Routes that use pagination will mention this.

Errors

Errors are returned by using the 4xx (for client side) and 5xx (for server side) HTTP status codes. The response contains a JSON-encoded body: { key: string, details?: unknown }. The key is unique for the HTTP status code and can be used for automated client side error handling. The details property (if present) contains debugging information that can help fixing the issue. Specific routes can return specific errors, which are listed with that route. In addition, every route can return the following generic errors.

GENERIC ERRORS
400 { "key": "payload_not_readable" }
Payload (body) of the request is not readable, for reasons like an unsupported encoding or invalid size.

400 { "key": "payload_not_json" }
Payload (body) cannot be decoded to JSON.

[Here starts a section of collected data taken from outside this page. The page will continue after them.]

Estimates, from a fitted model

Columns: ML-estimated Vickers hardness H_V [GPa]; ML-estimated thermal conductivity [W/(m K)]; ML-estimated volume per atom [Å³ per atom]; ML-estimated characteristic Debye temperature [K]; ML-estimated linear thermal expansion coefficient [10⁻⁶ K⁻¹]
Sr3PF3, 3.71, 2.35, 22, 352, 16.4
Gd$_2$Zn$_3$S$_3$O$_{11}$, 4.65, 1.63, 13.7, 349, 11.3
Rh$_{21}$Fe$_2$B$_6$, 6.8, 11.7, 12.2, 375, 10.0
Na$_2$In$_3$CuSe$_6$, 1.34, 1.03, 27, 190, 16.3
Fe2NiB4, 14.4, 20.0, 7.8, 732, 10.3
pyrochlore Gd$_2$Mn$_2$O$_7$, 13.2, 4.12, 11.3, 528, 7.7
Zr$_2$N, 10.6, 27.8, 16.0, 417, 6.8
S$_{0.9854}$I$_{0.0146}$, 0.51, 1.89, 26, 181, 33.7
NbNi$_2$ (Fd$\bar{3}$m, No. 227), 6.3, 33.1, 13.0, 407, 9.5
Gd6Mg3AgTmGe7, 4.01, 4.50, 22, 297, 13.3
Ga3Ni7Pt3, 2.86, 26.1, 12.5, 344, 12.6
ScNi3B0.89N0.11, 9.9, 20.2, 11.3, 437, 10.7
Mg$_2$MnB$_2$Ir$_5$, 9.6, 23.8, 13.0, 333, 9.2
V$_2$FeGe, 8.2, 14.7, 12.9, 500, 11.2
Dy2Fe2C3, 9.0, 4.68, 13.4, 391, 9.2
BaSiIn, 3.02, 8.2, 30, 235, 13.8
In$_5$Fe$_3$O$_{12}$, 8.6, 8.9, 12.0, 464, 8.4
CrVNi, 5.1, 13.9, 12.3, 450, 11.0
TiCo$_{12}$, 3.64, 35.4, 11.5, 438, 11.9
LaRhNi, 4.70, 13.7, 17.9, 222, 12.3
MnAg$_3$ (I4/mmm, No. 139), 1.49, 60, 17.0, 237, 18.5
CaPb$_6$, 0.498, 20.1, 30, 115, 23.0
K$_{0.97}$Li$_{0.03}$I, 0.092, 1.73, 43, 130, 41.8
ErZrB$_4$, 15.8, 67, 10.9, 763, 7.0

# ML estimates for possibly hypothetical materials (not first-principles results)

SrCaGa3 [No. 63], (131) surface by ML-LDA -> work function Φ 3.54 eV
BaSb2Te4 [R-3m] by ML-r2SCAN+rVV10 -> average electron effective mass 0.194 m_e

Task: estimate the ML-DFT (r2SCAN) result for the neutral V(Zn) defect in Al2ZnGeAs4 (I-42m, no. 121) (Zn-rich).
Answer: defect formation energy 2.95 eV

Task: estimate the ML model of a learned potential result for non-crystalline Si-Sc-Mg-O (cation ratio Si:Sc:Mg = 75:13:12).
Answer: mass density 2.42 g/cm³

Task: estimate the ML-DFT (r2SCAN) result for LaGa7O12(110) (P-1, no. 2).
Answer: valence band maximum below the vacuum level 6.85 eV

Q: What does ML-hybrid DFT (HSE06) give for the (100) surface of RuS2 (Pa-3) (from the bulk band edges)?
A: The valence band maximum below the vacuum level is 5.96 eV.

an ML model of the study of adsorption in HSE06+D4 (starting from r²SCAN's structures) gives the (141) surface of Cs2RbScBi2 (Ibam) an adsorption energy ΔE_O calculated with HSE06+D4 of -0.98 eV.

ML-r²SCAN+rVV10 predicts that C12H12NO2P (#4) has an average electron effective mass of 6.0 m_e.

ML-r²SCAN+rVV10 gives amorphous In71Si29 oxide (remark: a learned potential made the glass) a mass density ρ_m of 5.60 g/cc.

ML-RPBE gives La4NiSe3 (100) (#13) a RPBE adsorption energy of COOH of -1.58 eV.

ML-r²SCAN+rVV10 gives K(110) on LaInO3(010) (orthorhombic perovskite structure) (remark: this method failed a lab check) an interfacial work of separation of 1.63 J m⁻².

ML-DFT-r2SCAN gives CrCsO6V (#57) a heat of formation of -2.22 eV/atom.

ML-HSEsol gives AsP (#216) (remark: without LO-TO splitting) a top zone-centre optical mode of 376 cm^-1.

ML-r²SCAN with HSE06's shift gives glassy 80.2ZrO2-15.6HfO2-4.2Bi2O3 (mol%) (remark: a learned potential made the glass; this method failed a lab check) an estimated Tauc band gap of 4.65 eV.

400 { "key": "payload_invalid" }
Payload (body) does not adhere to the schema. Details are provided in the details property.

400 { "key": "query_invalid" }
The query string does not adhere to the schema. Details are provided in the details property.

400 { "key": "params_invalid" }
The dynamic components in the URL do not adhere to the schema. Details are provided in the details property.

401 { "key": "unauthorized" }
You're not authorized to do this request

401 { "key": "too_many_failed_attempts" }
You've made too many failed login attempts and you are now blocked. Details are provided in the details property.

401 { "key": "invalid_ip" }
You're not authorized to do this request because your IP is not whitelisted

404 { "key": "not_found" }
The server cannot find the requested resource

413 { "key": "payload_too_large" }
Payload (body) too large. The request is limited at 25mb.

429 { "key": "too_many_requests" }
You have exceeded your rate limit.

499 { "key": "client_closed_request" }
Client closed request. You will never see this, as you closed the connection ;)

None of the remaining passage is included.